With its funky bars, flophouses, pawn shop and Army-Navy store, it certainly didn't look anything like the new California towns springing up elsewhere.

I had arrived before the wrecking ball of redevelopment, before Napa Creek by Main Street was uncovered, before pockets of open space were opened up on the river.

Of the businesses of that era, none was more exotic than the Sam Kee Laundry, located in Napa's oldest commercial building at Main and Clinton. It was a genuine Chinese laundry run by immigrants Bik Wong, his wife Yuk and his mother-in-law, also named Yuk.

Stepping through the stone portal of the Sam Kee, erected in 1875, was to go back 100 years to pioneer times when Napa had a Chinatown on the river and families lived in the businesses where they worked.

The Wongs and their five young daughters lived upstairs in a warren of tiny room.
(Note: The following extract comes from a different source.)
"on_each_pair's_order": {"agree": 26, "disagree": 0, "too_close_to_tell": 2}, "mean_difference": 11.6, "mean_absolute_difference_as_percent_of_the_mean_size": 5.5, "mean_absolute_difference_in_changes_between_members_as_percent_of_their_mean_size": 5.8}, "semicore r²SCAN against r²SCAN": {"on_each_member's_sign": {"agree": 8, "disagree": 0}, "on_each_pair's_order": {"agree": 25, "disagree": 0, "too_close_to_tell": 3}, "mean_difference": 19.6, "mean_absolute_difference_as_percent_of_the_mean_size": 9.3, "mean_absolute_difference_in_changes_between_members_as_percent_of_their_mean_size": 10.8}}}, {"quantity": "the mean size of ⁷¹Ga's C_Q over a cell's atoms, in MHz", "methods_and_checks": ["Plane-wave PAW DFT in VASP 6.6.1, with the potentials In_d, Ga_d_GW, Zn, O and H, at 450 eV, in a periodic amorphous cell of about 72 metal atoms, made self-consistent at the one k-point (¼, ¼, ¼). Each run begins with a rough one in PBEsol, which in a charged cell gives a BRMIX warning, as it starts from neutral atoms. Every run is a single point at a structure that r²SCAN relaxed in our DFT code, in a cell that a learned potential had quenched. r²SCAN and LAK are meta-GGAs, and HSE06 is a screened hybrid. A quadrupole coupling, as NMR sees it, is C_Q = eQV_zz/h, where V_zz is the largest principal value in size of the electric field gradient at the nucleus, with the atoms at rest and no spin. η is that tensor's asymmetry, from 0 to 1, and near 1 the sign of C_Q means little. Q is 2.85783 for ²H, −25.58 for ¹⁷O, 772 for ¹¹⁵In, 107 for ⁷¹Ga and 122 for ⁶⁷Zn, in mb (Pyykkö, Mol. Phys. 116, 1328, 2018), the last good to 8%. The cores are frozen, so their polarisation is left out. Semicore r²SCAN frees the s and p shells under the metals' d shells, with their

Downstairs, a dark, steamy industrial work zone doubled as the family's living room. Customers stepped around the children's toys.

By the 1970s, the laundry had fallen on hard times. Napa homes had their own washers and dryers. Shopping centers had Laundromats. A Chinese laundry had become an anachronism.

When I visited in fall of 1976, Bik Wong, speaking in broken English, complained that his boiler had broken and it had taken a week to get it fixed. During that time, the dirty laundry had piled up.

He knew his days in the laundry business were fading. The future lay with his Americanized daughters who watched "Wonder Woman" on TV and knew their ABCs even as preschoolers.

Not long after, the laundry closed. The building was renovated, becoming Andrews Meat Market and Deli, a use more in sync with the times.

Two decades later, the stone structure has changed uses yet again. Now it houses the Vintner's Collective, the wine tasting and sales room for 10 of the Napa Valley's most esteemed winemakers. Most of their artisanal wines sell for $30 and up.

Last week I paid a visit, again walking through the stone portal I had cross in Sam Kee days. Memories of the Wongs' family sweat shop collided with images of 21st century wine chic.

Cool music filled the first floor, which had been stripped to its architectural essence, then outfitted with white walls, a walnut bar, a stunning mahogany wine case, copper ceiling panels and a loaned piece of modern art from the di Rosa Art Preserve.

Owner Garret Murphy has brought the wine sophistication of the Upvalley into downtown Napa, creating a tasting temple to the art of winemaking.

To anyone who remembers Napa of 30 years ago, or even the 1990s when downtown was fumbling for a new identity and a commercial reason to exist, this is a mind-blowing development.

Boutique wineries! Downtown Napa! In the Sam Kee no less!

In a strange twist of fate, the Vintner's Collective represents a return to the building's alcohol roots.

Using hand-cut stone, Bavarian immigrant Philip Pfeiffer built the structure in 1875 for a brewery. In those early years, a beer wagon rumbled through town making deliveries.

Murphy, a Frenchman, doesn't have a wine wagon, but he offers tastes of hard-to-find wines, three for $5.

He delights in occupying a National Register building with thick stone walls that have a roughness and variation in color that put stucco to shame.

"Very few buildings in Napa have this gorgeous feel to it," said Murphy, who invites anyone to come in simply to caress the stones.

Murphy showed off the upstairs. Those small room where the Wongs lived in the '70s probably dated back to the early 1900s when the place was a brothel, he said.

Today all the partitions are gone. Murphy has created airy expanse for wine events.

We walked out onto the second-story balcony with views of downtown. Murphy pointed out the new developments that give him hope that the Vintner's Collective will fit in downtown's future.

To the east, Copia and Wine Train. To the south, Cole's Chop House and the Napa Valley Opera House.

He does not mention his more immediate neighbors, the Salvation Army Thrift Store just up the street or the low-income apartments across the way.

In Murphy's vision for downtown, they do not exist.